Here are a couple more deemed slow, but they’re brilliant:
Barry Lyndon. It creeps along slowly but steadily and is gorgeous to look at throughout. The duel scene is glacial but is eerie Kubrick tension at its best.
Blood Simple. The Coen Brothers’ first movie. Quite slow, but I’m on the edge of my seat for most of the movie, especially at the end when the personal detective is trying to take out Frances McDormand.
Chinatown. It’s a little bit faster, but this movie has the most hypnotic pacing. It walks along unhurriedly and methodically through all the evidence that Jake is taking in, telling a story as it does, and it feels like a smooth ride in a 1948 convertible along Ventura Boulevard.
Agreed. Locke, if anything, is a very fast movie since lots of things are happening at once all the time.
Terrence Malick, however, does purposefully slow movies, the kind where the plot stops so the viewer can enjoy a beautiful image in quiet contemplation. Honestly, if anybody had described a movie like The New World, I would think they are talking about the most boring thing ever (What? Five minutes of Colin Farrell walking through a wheat field? Nooooo thankyou.) However, once you start the whole thing is quite mesmerizing.
There are always going to be exceptions. There are classic movies with a frantic pace and modern movies that drift along languidly. But overall, I think it’s true that modern movies have a faster overall pace.
I think it may be a change in filmmaking styles. Writers and directors used to emphasize their fast scenes by intentionally pacing other parts of the movie slowly. The idea was that the slow scenes would lull the audience and make the fast scenes seem faster. Nowadays writers and directors are more likely to use an overloading technique. The idea here is to have one fast scene after another with no breaks so they overwhelm the viewer’s perception. Both techniques can work; which works better depends on the skills of the filmmakers and the preferences of the audience.
David Frost’s The Straight Story - about a guy who drives a lawn tractor from Iowa to Minnesota. The whole theme of the movie is going slow and enjoying the journey.
Blade Runner IS slow. It was slow by the standards of 1982 and it’s slow by today’s standards. When it was released, its slowness was remarked upon, and sometimes criticized, by a lot of movie critics. It’s two hours long but has fewer plot developments than a typical feature length film, and relatively little dialogue.

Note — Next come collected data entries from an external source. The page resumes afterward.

Simulation summary

Formula; Symmetry; Theory; Result; experiment
orthorhombic LaTbS3; No. 62; r2SCAN shifted to the HSE06 gap; "long-wavelength index of refraction 2.61; high-frequency dielectric constant 6.80; RI at 589 nm 2.83; long-wavelength refractive-index anisotropy 0.039; birefringence at a wavelength of 589 nm 0.048; direct absorption edge (α = 1 μm⁻¹) 2.41 eV"; -
MgZnSe2; I-42d; r2SCAN+rVV10 shifted to the HSE06 gap; "long-wavelength index of refraction 2.27; high-frequency dielectric constant 5.14; RI at 589 nm 2.38; long-wavelength refractive-index anisotropy 0.007; birefringence at a wavelength of 589 nm 0.009; Abbe number 15"; -
monoclinic Zr2OS3; No. 12; r2SCAN shifted to the HSE06 gap; "long-wavelength index of refraction 2.76; high-frequency dielectric constant 7.61; RI at 589 nm 3.13; long-wavelength refractive-index anisotropy 0.207; birefringence at a wavelength of 589 nm 0.420; direct absorption edge (α = 1 μm⁻¹) 2.19 eV"; -
BaTi4O6; Pmm2; r2SCAN+U shifted to the HSE06 gap; "long-wavelength index of refraction 3.82; high-frequency dielectric constant 14.6; RI at 589 nm 2.41; long-wavelength refractive-index anisotropy 0.283; birefringence at a wavelength of 589 nm 0.635; direct absorption edge (α = 1 μm⁻¹) 0.64 eV"; -
tetragonal BeTe; No. 136; r2SCAN shifted to the HSE06 gap + spin-orbit coupling; "long-wavelength index of refraction 2.55; high-frequency dielectric constant 6.50; RI at 589 nm 2.70; long-wavelength refractive-index anisotropy 0.049; birefringence at a wavelength of 589 nm 0.071; direct absorption edge (α = 1 μm⁻¹) 3.70 eV"; "BeTe (F-43m): refractive index = 2.65 (at 589 nm); BeTe (zinc blende, F-43m): electronic permittivity = 7 (298 K, infrared reflection)"
rhombohedral Na4BaP2; No. 166; r2SCAN+rVV10 shifted to the HSE06 gap; "long-wavelength index of refraction 2.66; high-frequency dielectric constant 7.06; RI at 589 nm 3.28; long-wavelength refractive-index anisotropy 0.118; birefringence at a wavelength of 589 nm 0.198; direct absorption edge (α = 1 μm⁻¹) 1.65 eV"; -
KBiIF3; C2/m; r2SCAN shifted to the HSE06 gap + spin-orbit coupling; "long-wavelength index of refraction 1.98; high-frequency dielectric constant 3.92; RI at 589 nm 2.09; long-wavelength refractive-index anisotropy 0.123; birefringence at a wavelength of 589 nm 0.181; Abbe number 10"; -
monoclinic Ca2NiTa2O8; No. 15; r2SCAN+U shifted to the HSE06 gap; "long-wavelength index of refraction 2.01; high-frequency dielectric constant 4.06; RI at 589 nm 2.05; long-wavelength refractive-index anisotropy 0.045; birefringence at a wavelength of 589 nm 0.046; Abbe number 38"; -
trigonal LuFeTeO6; No. 163; r2SCAN+U shifted to the HSE06 gap; "long-wavelength index of refraction 1.97; high-frequency dielectric constant 3.90; RI at 589 nm 2.02; long-wavelength refractive-index anisotropy 0.085; birefringence at a wavelength of 589 nm 0.095; Abbe number 29"; -
RbK2VBr6; R3; r2SCAN+U+rVV10 shifted to the HSE06 gap; "long-wavelength index of refraction 1.72; high-frequency dielectric constant 2.97; RI at 589 nm 1.77; long-wavelength refractive-index anisotropy 0.007; birefringence at a wavelength of 589 nm 0.003; Abbe number 19"; -
trigonal CsTmCdBr6; No. 149; r2SCAN+rVV10 shifted to the HSE06 gap; "long-wavelength index of refraction 1.75; high-frequency dielectric constant 3.07; RI at 589 nm 1.79; long-wavelength refractive-index anisotropy 0.012; birefringence at a wavelength of 589 nm 0.016; Abbe number 29"; -
MnO(SO4); C2/c; r2SCAN+U shifted to the HSE06 gap; "long-wavelength index of refraction 2.19; high-frequency dielectric constant 4.81; RI at 589 nm 2.42; long-wavelength refractive-index anisotropy 0.443; birefringence at a wavelength of 589 nm 0.503; direct absorption edge (α = 1 μm⁻¹) 2.19 eV"; -
tetragonal TlCuO; No. 119; r2SCAN shifted to the HSE06 gap; "long-wavelength index of refraction 2.77; high-frequency dielectric constant 7.66; RI at 589 nm 3.40; long-wavelength refractive-index anisotropy 0.299; birefringence at a wavelength of 589 nm 0.683; direct absorption edge (α = 1 μm⁻¹) 1.84 eV"; -
Rb4U3O8(AsO4)2; P21/m; r2SCAN shifted to the HSE06 gap + spin-orbit coupling; "long-wavelength index of refraction 1.79; high-frequency dielectric constant 3.22; RI at 589 nm 1.83; long-wavelength refractive-index anisotropy 0.053; birefringence at a wavelength of 589 nm 0.034; Abbe number 25"; -
monoclinic Rb3InOS2; No. 12; r2SCAN+rVV10 shifted to the HSE06 gap; "long-wavelength index of refraction 1.86; high-frequency dielectric constant 3.45; RI at 589 nm 1.92; long-wavelength refractive-index anisotropy 0.107; birefringence at a wavelength of 589 nm 0.132; Abbe number 17"; -
Li2CaPuF8; I-4; r2SCAN shifted to the HSE06 gap; "long-wavelength index of refraction 1.52; high-frequency dielectric constant 2.32; RI at 589 nm 1.53; long-wavelength refractive-index anisotropy 0.028; birefringence at a wavelength of 589 nm 0.030; Abbe number 64"; -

Of course, it’s slow on purpose; it has a great many establishing shots and lingers on stuff a lot. The movie is meant to be reflective and pensive. The environment, and seeing it, it supposed to be a big part of it.
If that isn’t your particular bag, hey, there’s nothing wrong with that.
*“Slow” *is one of those really misused terms when describing movies, IMO.
When I read a lot of comments, especially by those who haven’t seen many films made before the 90’s or this century, I’ll see many say the film was slow, perhaps stressing that they’re bored by the pacing. Want to know what I consider “Slow” (or boring) in films?
Michael Bay films
Transformers
TMNT films
any film that fills each scene with the same old explosions, crashes, chases, fights… etc. Yawn
Damn, I’ll take the cat and mouse chase at the end of Blade Runner or any on your edge scene from any Hitchcock film over yet another borefest like Independence Day
Slow, or boring isn’t because of lack of action or speed. Slow/boring is the same old thing shown over and over again.
Star Wars?
The French Connection? (perhaps the greatest chase scene of all time)
Jaws?
The Exorcist?
I would never call any of those 1970 films boring. Far from it.
Malick is a director who includes a lot of scenes in his film that at first glance may seem ponderous and slow, but you mentioned a great example with The New World.
All of those purposeful scenes, like the one you describe, does an AMAZING job of depicting what it may have felt like, walking through great pastures of land that may never been trodden before by any human. Every one of this scenes transports the viewer into a new world. IMO the BEST way to get that feeling across to the audience.
I agree, but if you read many reviews or comments by people who have watched very few or no films made before, 1990 or so, they DO equate slow with boring.
And come to think of it, what does slow mean if not boring?